*GIVEN PASSAGE*:
········

In a significant ruling interpreting pre-1956 Hindu inheritance laws, the Kerala High Court has upheld the validity of a registered sale deed executed by a son in respect of his late father’s self-acquired property, dismissing the partition claim filed by the daughter’s legal heirs. The Court held that since the father had passed away before the Hindu Succession Act, 1956 came into force, his self-acquired property devolved entirely upon his son under the Mitakshara law, leaving the daughter with no share.
The Background
The case revolved around a 2.15-acre land situated in Kerala, originally owned by one Rama (name withheld), a Hindu governed by the Mitakshara school of law. Rama had one son, Hari, and one daughter, Yasodamma. In 1965, Hari, along with his wife and children, executed a registered sale deed transferring the land to a firm and its partners.
Years later, Yasodamma’s legal heirs approached the court, contending that they were entitled to a half share in the property and sought partition. They claimed that upon Rama’s death, his property should have been jointly inherited by both his son and daughter under the Hindu Succession Act, 1956, as amended in 2005.
Hari’s family, however, argued that Rama had died before 1956, and therefore the Hindu Succession Act did not apply. Under the traditional Mitakshara law of inheritance prevailing prior to 1956, they contended, the property devolved exclusively upon the son. Hence, the sale made by Hari was valid and binding.
Court’s Findings on Date of Death and Evidence
The Division Bench of the Kerala High Court, in its judgment dated September 29, 2025 , ruled in favour of Hari and dismissed the appeal filed by Yasodamma’s legal heirs.

········

*WHAT IS REQUIRED*:
Decide whether each statement agrees with the text on the Kerala inheritance ruling above. Answer yes or no and quote the deciding words.
1. The court held that the father's self-acquired property passed wholly to his son.
2. Rama had two daughters.
3. The appeal by Yasodamma's legal heirs succeeded.

*GIVEN MATERIAL*:
········

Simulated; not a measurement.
{"formula": "Ga2HfBr4Cl2", "space_group": "C2/m", "property": "electric field gradients and quadrupole couplings", "method": {"name": "r²SCAN+rVV10", "program": "dft", "known_error": "In our tests on 74 crystals, 83 quadrupole couplings of various elements lay typically 10% from the measured ones, and within 25% four times in five, though small ones can be far off."}, "notes": ["The gradients are for atoms at rest. Vzz is the tensor's principal value of largest size. A coupling is the size of eQVzz/h, for the isotope's tabulated quadrupole moment Q (Stone, IAEA, INDC(NDS)-0833, 2021).", "Spin–orbit coupling is left out, which can move the gradients at and beside Hf. In our tests it moved some heavy elements' by next to nothing, and Bi's in Bi₂Se₃ by over half.", "The remaining notes are on the crystal's structure and ground state.", "The gap of a halide in r²SCAN+rVV10 is typically 25 to 35% too narrow, by our tests."], "caution": "Some of these results are doubtful; see the notes after them.", "structure": {"cell": {"a": 12.014, "b": 7.335, "c": 6.207, "beta": 101.67}, "sites": [["Ga", "4i", 0.2886, 0, 0.7747], ["Hf", "2a", 0, 0, 0], ["Br", "8j", 0.0997, 0.2492, 0.8037], ["Cl", "4i", 0.1615, 0, 0.3054]], "relaxed_in": "r²SCAN+rVV10", "starting_structure": "a calculated one from the Alexandria database"}, "values": {"sites": {"Ga": {"Vzz_1e21_V_per_m2": -1.8, "asymmetry": 1.0, "isotope": "69Ga", "quadrupole_coupling_size_MHz": 7.44, "highest_NQR_line_MHz": 4.29}, "Hf": {"Vzz_1e21_V_per_m2": -13.1, "asymmetry": 0.22, "isotope": "177Hf", "quadrupole_coupling_size_MHz": 1068, "highest_NQR_line_MHz": 228}, "Br": {"Vzz_1e21_V_per_m2": -10.9, "asymmetry": 0.6, "isotope": "79Br", "quadrupole_coupling_size_MHz": 81.6, "highest_NQR_line_MHz": 43.2}, "Cl": {"Vzz_1e21_V_per_m2": 6.97, "asymmetry": 0.24, "Vzz_axis": "towards a neighbouring Hf", "isotope": "35Cl", "quadrupole_coupling_size_MHz": 13.8, "highest_NQR_line_MHz": 6.95}}}, "ground_state": {"method": "r²SCAN+rVV10", "program": "dft", "energy_above_hull_meV_per_atom": 61, "magnetic_order": "none"}, "notes_on_the_results": {"notes": ["By Löwdin's projections, Cl's p orbital along the axis of Vzz holds 1.71 electrons, and the two across it 1.85 each on average. These counts move charge from anions to cations, so they compare only between sites with like neighbours, and to about 0.03 electron. In our tests an imbalance of under 0.2 electron followed the gradient poorly.", "Where the asymmetry is near 1, Vzz's sign and axis say little.", "The remaining notes are on the crystal's structure and ground state.", "The crystal's relaxation moved far from the starting structure."]}, "run_times": {"this_property": ["r²SCAN+rVV10 single point with electric field gradients (9 atoms, 150 k-points): 38 s on 4 vCPUs (Intel Xeon).", "r²SCAN+rVV10 single point (9 atoms, 150 k-points): 38 s on 4 vCPUs (Intel Xeon).", "Together these used 5.1 vCPU-minutes."]}}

········

*RESULT*:
1. Yes: "his self-acquired property devolved entirely upon his son under the Mitakshara law".
2. No: "Rama had one son, Hari, and one daughter, Yasodamma".
3. No: "ruled in favour of Hari and dismissed the appeal filed by Yasodamma’s legal heirs".